A project manager explains "most of the time," D and Y to the team members at the initial risk analysis meeting. Discussion of Figure8-1 and the "drive to work" example often help. When discussing Figure 8-1, it is important to point out that Y and D vary from task to task.
The action items for each task leader at the end of the initial risk analysis meeting are to determine the Y and D that go with his or her "most of the time" estimate, to multiply them together (Y times D), and to report the product to the project manager.
There is an other item of information that is needed from each task team leader so that the project manager and team can complete the risk analysis. As the task leader analyzes the possibilities of task overrun, he or she will note that over-run task instances between X and 100 percent produce different amounts of over-run, reaching D in only a small percentage of cases. The data from the overruns creeps up to the D figure as the percentage of task completion increases. For example, a task may overrun because a key task team member is unavailable. This particular team member may have a history of illness that makes him or her unavailable from time-to-time, however, the number of days he or she is unavailable can vary from one day to 10 days, with 10 days being a very infrequent occurrence. Therefore, the magnitude of task overrun caused by this task team member's unavailability varies from one day to (occasionally) up to ten days (which rarely occurs). The upward curve on the timeline in the chart in Figure 8-1 displays this type of relationship. We call this a creeping or "creep" overrun. We can assume that most overruns have this characteristic.

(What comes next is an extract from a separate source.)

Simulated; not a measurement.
{"formula": "CsGdZnTe3", "space_group": "Cmcm", "property": "relaxed structure and ground state", "method": {"name": "optB86b-vdW", "program": "VASP 6.6.1", "in_general": "The crystal is relaxed with density functional theory in VASP, a plane-wave PAW code, using optB86b-vdW, a nonlocal van der Waals functional, with spin. DFT starts from a learned potential's guess (PET-MAD or PET-OMat) where that lies near the starting structure, and from the starting structure too where the guess goes far. A few collinear magnetic orders are tried wherever a moment survives, and the relaxation keeps the starting symmetry unless such an order lowers it. All this is at 0 K, for perfectly ordered crystals, without zero-point energy, spin–orbit coupling or a Hubbard U. VASP gives the energies, forces and stresses, and our own optimiser moves the atoms and the cell, with the stress corrected for the finite cutoff.", "caveats": ["Spin–orbit coupling, which is left out, may narrow this gap. In our tests on 257 tellurides, pooled over methods from PBE and r²SCAN to hybrids and G₀W₀, it took 0.2 eV off the gap in the median, and up to 0.6."]}, "values": {"volume_Å3_per_atom": 35.7, "density_g_per_cm3": 5.72, "formation_energy_eV_per_atom": -1.135, "band_gap_eV": 0.89, "least_direct_gap_eV": 0.89, "magnetic_order": "antiferromagnetic", "net_spin_moment_μB_per_formula_unit": 0.0, "largest_atomic_spin_moment_μB": 6.89}, "structure": {"cell": {"a": 4.407, "b": 16.639, "c": 11.683}, "sites": [["Cs", "4c", 0, 0.2553, 0.25], ["Gd", "4a", 0, 0, 0], ["Zn", "4c", 0, 0.5406, 0.25], ["Te", "4c", 0, 0.9404, 0.25], ["Te", "8f", 0, 0.3746, 0.5573]], "relaxed_in": "optB86b-vdW", "starting_structure": "a measured one from the Crystallography Open Database", "before_relaxation": {"space_group": "Cmcm", "cell": {"a": 4.416, "b": 16.715, "c": 11.699}, "sites": [["Cs", "4c", 0, 0.2562, 0.25], ["Gd", "4a", 0, 0, 0], ["Zn", "4c", 0, 0.54, 0.25], ["Te", "4c", 0, 0.9411, 0.25], ["Te", "8f", 0, 0.3762, 0.5584]]}}, "measured": ["Measured at 153 K: a = 4.416 Å, b = 16.715 Å and c = 11.699 Å (Yao et al., Inorganic Chemistry, 2004; COD 4312032). The relaxed volume is 0.8% smaller. In the measured cell, the relaxed fractional coordinates put every atom within 0.03 Å of its measured place."], "notes_on_the_results": {"notes": ["Relaxed CsGdZnTe₃: space group Cmcm, 12 atoms in the primitive cell, 35.70 Å³ per atom, 5.72 g/cm³", "Neighbours: Cs has 8 Te (2 at 3.79, 4 at 3.82 and 2 at 4.10 Å). Gd has 6 Te (2 at 3.08 and 4 at 3.11 Å) [GdTe₆ octahedron]. Zn has 4 Te (2 at 2.66 and 2 at 2.76 Å) [ZnTe₄ tetrahedron, angles 106 to 116°]. Te1 has 2 Zn at 2.76 Å (106° apart), 2 Gd at 3.08 Å and 2 Cs at 3.79 Å. Te2 has 1 Zn at 2.66 Å, 2 Gd at 3.11 Å and 3 Cs (2 at 3.82 and 1 at 4.10 Å). The shortest Gd–Zn distance is 3.72 Å.", "Formation energy: −1.135 eV per atom, from bcc Cs (space group Im-3m), hcp Gd (space group P6_3/mmc, antiferromagnetic in optB86b-vdW, unlike the real metal), hcp Zn (space group P6_3/mmc) and trigonal Te (space group P3_121).", "Magnetism: antiferromagnetic, with no net moment. Spins are opposed in all of the Gd–Gd pairs at 4.41 Å and in all at 5.84 Å. The spins form alternating (112) layers, 3.4 Å apart. The pairs that Te bridges at over 140° are Gd–Te–Gd at 5.84 Å (143°), all opposed. The moments within atomic spheres, whose radii are about 0.4 of each atom's shortest bond and so grow with it, are Gd ±6.89 μB.", "This is the lowest state found from nine collinear starts. On the structure relaxed from parallel spins, rougher runs with fewer k-points give the states these energies in meV per Gd, by the share of Gd–Gd pairs that are opposed: this order (all at 4.41 Å, all at 5.85 Å and half at 8.62 Å), −6.8; all at 4.41 Å, half at 5.85 Å and half at 8.62 Å, −5.2; all at 4.41 Å, none at 5.85 Å and half at 8.62 Å, −4.6; none at 4.41 Å, all at 5.85 Å and all at 8.62 Å, −2.7; parallel, 0. With each relaxed and with the full k-points, this state lies 5.4 meV per Gd below parallel spins. The list leaves out further states, from −2.6 up.", "Band gap (optB86b-vdW): 0.89 eV, direct. That is in the zone of the magnetic cell, which is twice as large as the crystal's primitive cell and folds its bands. Spin–orbit coupling, which is left out, may narrow this gap. In our tests on 257 tellurides, pooled over methods from PBE and r²SCAN to hybrids and G₀W₀, it took 0.2 eV off the gap in the median, and up to 0.6."]}, "run_times": {"this_calculation": ["VASP, optB86b-vdW single point, 7 runs (12 atoms, spin-polarised): from 2.1 min (24 k-points, light settings) to 10 min (80 k-points) on 16 vCPUs, summing to 28 min.", "VASP, optB86b-vdW single point, 7 runs (24 atoms, spin-polarised, light settings): from 4.5 min (12 k-points) to 10 min (24 k-points) on 32 vCPUs, summing to 47 min.", "The learned potential PET-OMat, finite-difference Hessian to precondition DFT's relaxation, 4 runs: from 7 s (12 atoms) to 8 s (24 atoms) on 4 vCPUs, summing to 31 s.", "VASP, optB86b-vdW relaxation, 3 runs (12 atoms, spin-polarised): from 16 min (24 k-points, 5 steps) to 30 min (80 k-points, 3 steps) on 16 vCPUs, summing to 71 min.", "VASP, optB86b-vdW relaxation (24 atoms, 40 k-points, spin-polarised, 5 steps): 2.5 h on 32 vCPUs (Intel Xeon).", "VASP, optB86b-vdW single point with band energies (24 atoms, 40 k-points, bands at 122 k-points, spin-polarised): 93 min on 32 vCPUs (Intel Xeon).", "Together these used 179 vCPU-hours."]}}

There are, however some overruns that do not have this creeping characteristic. When one factor causes delay, it causes a significant delay and this delay amount occurs every time this factor creates a problem. For example, in a manufacturing process a task may require creating a specific part that is somewhat hard to make. A machinist will get it right a few times on the first attempt. Most often it will take two attempts. The "most of the time" task time number used is the time required for two attempts. On the infrequent occasions that a third attempt is required, the delay increases to the full time required for one more attempt. There is no creeping characteristic between the two and three attempts. The time delay rises immediately for any overruns to the full duration of a third attempt. We call this a step-function overrun. Figure 8-2 illustrates this characteristic.
Tasks that have this "step function" characteristic occasionally turn up. It is important to the calculation of a risk factor that the task team leader, whose task can have this step-function characteristic, report the Y and D for the step-function case along with the task contribution to the risk factor to the project leader. When there is one or more tasks that have a step-function risk, it is necessary to consider this risk as a special case when calculating a risk factor.
The method for calculating a contribution number for each task is laid out here. The principle that is used to determine the risk factor to be inserted on the Gantt chart timeline, which determines a realistic project completion date, is to add up the contributions from all tasks on the critical path and to use this sum as the risk factor.
This procedure yields a Gantt chart that looks like the one shown in Figure 8-3.